Michiko Kakutani Turns the Tables with The Death of Truth

The legendary former book critic for The New York Times explains why she decided to become an author in the Trump era.

FACTS ARE MANY
Michiko Kakutani, photographed at the Seliger Studio, in New York City. Styled by Madeline Weeks; hair and makeup by Birgitte; produced on location by Coco Knudson; for details, go to VF.com/Credits.


Photograph by Mark Seliger.

Donald Trump has battled many a journalist, but he has not yet faced as eloquent and coruscating an authority as Michiko Kakutani, the fearless book critic of The New York Times for three and a half decades, who left the paper last year to write The Death of Truth: Notes on Falsehood in the Age of Trump. “One reason I wrote this book is to call attention to those who in their own times found what Margaret Atwood has called the ‘danger flags,’” she says, “in this case the denunciation of ‘fake news’ and the citing of ‘alternative facts’ by Trump and his White House.”

Kakutani, the daughter of a Yale University mathematician, analyzes with peerless acuity the threads in culture and politics that came together to create the perfect carnival tent for the Con Man from Queens. “Trump did not spring out of nowhere, and I was struck by how prescient writers like Alexis de Tocqueville and George Orwell and Hannah Arendt were about how those in power get to define what the truth is.”

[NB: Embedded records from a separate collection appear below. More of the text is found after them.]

1. BaFeTeO<sub>6</sub> (C2): Boltzmann equation in r2SCAN (remark: without scattering by spins) ratio of maximum to minimum directional lattice thermal conductivity at 300 K from the Boltzmann transport equation with the r2SCAN functional 1.60, lattice contribution to the thermal conductivity along the least conducting axis at 300 K, calculated by solving the BTE with the r²SCAN functional 3.96 W/m-K, κ<sub>l</sub>,avg at T = 300 K (r²SCAN) 5.36 W/m-K
2. NaCl-type BaTe, temperature: 300, grain: 50, mass of: Te, mass: 209.0: Boltzmann equation in r2SCAN, with Te's mass set to 209 average lattice thermal conductivity at 300 K for a grain size of 50 nm (BTE, r2SCAN, atomic mass of one element modified) 3.35 W/m-K
3. Pb<sub>3</sub>S<sub>2</sub>I<sub>2</sub> (C2/m): optB86b-vdW ρ<sub>calc</sub> 6.50 g/cm3, energy relative to the most stable decomposition products 28 meV/atom
4. calcio-olivine (Ca<sub>2</sub>SiO<sub>4</sub>): r2SCAN+U ρ<sub>calc</sub> 2.98 g/cm3, energy relative to the most stable decomposition products -24 meV/atom; vs experiment: density 2.97 g/cm³ (γ, 298 K)
5. SrGa2Se2S2 (Fddd), (001) surface: r2SCAN+rVV10 surface energy γ 0.58 J m-2
6. NaCaMnO<sub>4</sub> (Pnma): r2SCAN+U largest site-resolved magnetic moment 1.55 μB, saturation magnetisation μ_0M_s 0.00 T, magnetic energy difference ΔE = E<sub>other</sub> − E<sub>FM</sub> (lowest-energy other order) -2 meV per magnetic atom
7. Ca2PdO4 (I4/mmm): r²SCAN rigidity modulus 72 GPa, modulus of elasticity in tension 185 GPa
8. tetragonal chalcocite (Cu<sub>2</sub>S): r²SCAN rigidity modulus 32 GPa, modulus of elasticity in tension 87 GPa
9. Cr<sub>3</sub>MoO<sub>6</sub> (R3): derived from displacements and Berry phases for the dielectric response (r2SCAN+U) mean wavenumber of the polar vibrational modes 503 1/cm
10. In3PTe3 (Pmn21): r2SCAN+rVV10 formation energy -0.38 eV per atom
11. Zr2Se3 (C2/m): r²SCAN formation energy -1.58 eV per atom
12. CsTbZnO<sub>3</sub> (Cmcm): HSE (remark: 4f levels left out) calculated lowest direct bandgap 4.61 eV
13. OsAl<sub>3</sub> (P4<sub>2</sub>/mnm): DD-r2SCANH with spin-orbit coupling E<sub>g</sub>^dir − E<sub>g</sub> (DD-r2SCANH) 0.56 eV
14. Dy<sub>2</sub>O<sub>2</sub>(SO<sub>4</sub>) (C2/c): r²SCAN rigidity modulus 55 GPa, modulus of elasticity in tension 146 GPa
15. Y<sub>3</sub>Ti<sub>4</sub>O<sub>12</sub> (Im-3m): r²SCAN volume per atom 11.9 Å³/atom
16. BaIn<sub>2</sub>Sb<sub>4</sub> (Pnma): r²SCAN largest eigenvalue of κ<sub>lat</sub> (r2SCAN, phonon BTE, T = 300 K) 1.33 W/m-K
Computed values

r2SCAN+rVV10 run on FeGa2S5 (P21) finished: net magnetic moment μ = 0.00 μ_B/atom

Simulation summary

According to transition-state theory on HSE06-D3(BJ)//r²SCAN+rVV10 with a CCSD(T) cluster correction, the reaction SnCl2(g) + H* → SnHCl2* (insertion in a surface bond) at a surface Si atom on H-terminated Si(110) (1.25 nm² supercell) (remark: not checked against measurements) has a log10 of the rate of crossing the barrier in s⁻¹ (from the gas at 1 Torr, per free site, 400 °C) of -7.5, a log10 of the rate of crossing the barrier in s⁻¹ (from the gas at 1 Torr, per free site, 600 °C) of -5.4, a log10 of the rate of crossing the barrier in s⁻¹ (from the gas at 1 Torr, per free site, 800 °C) of -4.0, a log10 of the rate of crossing the barrier in s⁻¹ (from the gas at 1 Torr, per free site, 1000 °C) of -3.1, a log10 of the rate constant of crossing the barrier in s⁻¹ (from the adsorbed state, 400 °C) of -0.4 and a log10 of the rate constant of crossing the barrier in s⁻¹ (from the adsorbed state, 600 °C) of 2.6.
At the transition-state theory on rev-vdW-DF2//r²SCAN+rVV10 level, the etch step (*O)SiF3 + CHF3(g) → *OCHF2 + SiF4(g) (CHF3 breaking the last Si-O back bond; once the site has reacted with 2 HF) on α-cristobalite SiO<sub>2</sub>(101) surface with a coverage of 4.9 F/nm² (1.63 nm² surface cell) (remark: r2SCAN+rVV10 missed its lab check on barriers) shows a log10 of the rate of crossing the barrier in s⁻¹ (from the gas at 1 Torr, per free site, 25 °C) of -37.8, a log10 of the rate of crossing the barrier in s⁻¹ (from the gas at 1 Torr, per free site, 250 °C) of -21.2, a log10 of the rate of crossing the barrier in s⁻¹ (from the gas at 1 Torr, per free site, 600 °C) of -12.2 and a log10 of the rate constant of crossing the barrier in s⁻¹ (from the adsorbed state, 25 °C) of -29.1.
At the transition-state theory on RPBE//r²SCAN+rVV10 level, the ligand transfer F* + NbCl5 → Cl* + NbFCl4, which hands Cl to the added Al atom (originally bonded to 5 F) on α-AlF<sub>3</sub>(01-12) with one extra AlF<sub>3</sub> formula unit (1.92 nm² surface cell) (remark: r2SCAN+rVV10 missed its lab check on barriers; a higher saddle may lie on the way; a lower path may exist; the barrier may be largely the molecule's release from another site; the products lie above the transition state) shows a log10 of the rate of crossing the barrier in s⁻¹ (from the gas at 1 Torr, per free site, 350 °C) of -4.7, a log10 of the rate constant of crossing the barrier in s⁻¹ (from the adsorbed state, 150 °C) of 4.0, a log10 of the rate constant of crossing the barrier in s⁻¹ (from the adsorbed state, 250 °C) of 5.7 and a log10 of the rate constant of crossing the barrier in s⁻¹ (from the adsorbed state, 350 °C) of 6.8.
According to transition-state theory on ωB97M-V//r²SCAN+rVV10, the reaction O-MoO2Cl* + H2O → O-MoO2(OH)* + HCl (co-reactant's ligand exchange; following O-H* + MoO2Cl2 → O-MoO2Cl* + HCl; the grafted Mo is bonded to two O of the surface) on hydroxylated (-111) surface of monoclinic HfO<sub>2</sub>, bearing 2.3 terminal and 2.3 bridging OH groups per square nanometre (1.31 nm² surface cell) (remark: r2SCAN+rVV10 missed its lab check on barriers; a higher saddle may lie on the way; the barrier may be largely the molecule's release from another site) has a log10 of the rate of crossing the barrier in s⁻¹ (from the gas at 1 Torr, per free site, 400 °C) of -0.6, a log10 of the rate constant of crossing the barrier in s⁻¹ (from the adsorbed state, 100 °C) of -10.0, a log10 of the rate constant of crossing the barrier in s⁻¹ (from the adsorbed state, 200 °C) of -5.0, a log10 of the rate constant of crossing the barrier in s⁻¹ (from the adsorbed state, 300 °C) of -1.8 and a log10 of the rate constant of crossing the barrier in s⁻¹ (from the adsorbed state, 400 °C) of 0.5.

Fearsome as she is in print—Norman Mailer called her a “one-woman kamikaze,” while Jonathan Franzen crowned her “the stupidest person in New York City” after she panned his memoir, an epithet that did not deter her from giving his next book a rave—Michi, as her friends know her, is mild in manner in person and shy by habit, displaying not a shred of hauteur. Invocation of her byline has lent intellectual veneer to shows like Sex and the City and Girls. But her name has been far more recognizable than she is, given the scarcity of images existing of her.

Yet after reviewing thousands of books and winning a Pulitzer along the way, she did not find it difficult to write her own. “It was an evolution of what I did at the Times, where I tried to take part in the conversation of ideas, both in fiction and nonfiction. This was like running a marathon instead of doing a lot of sprints.”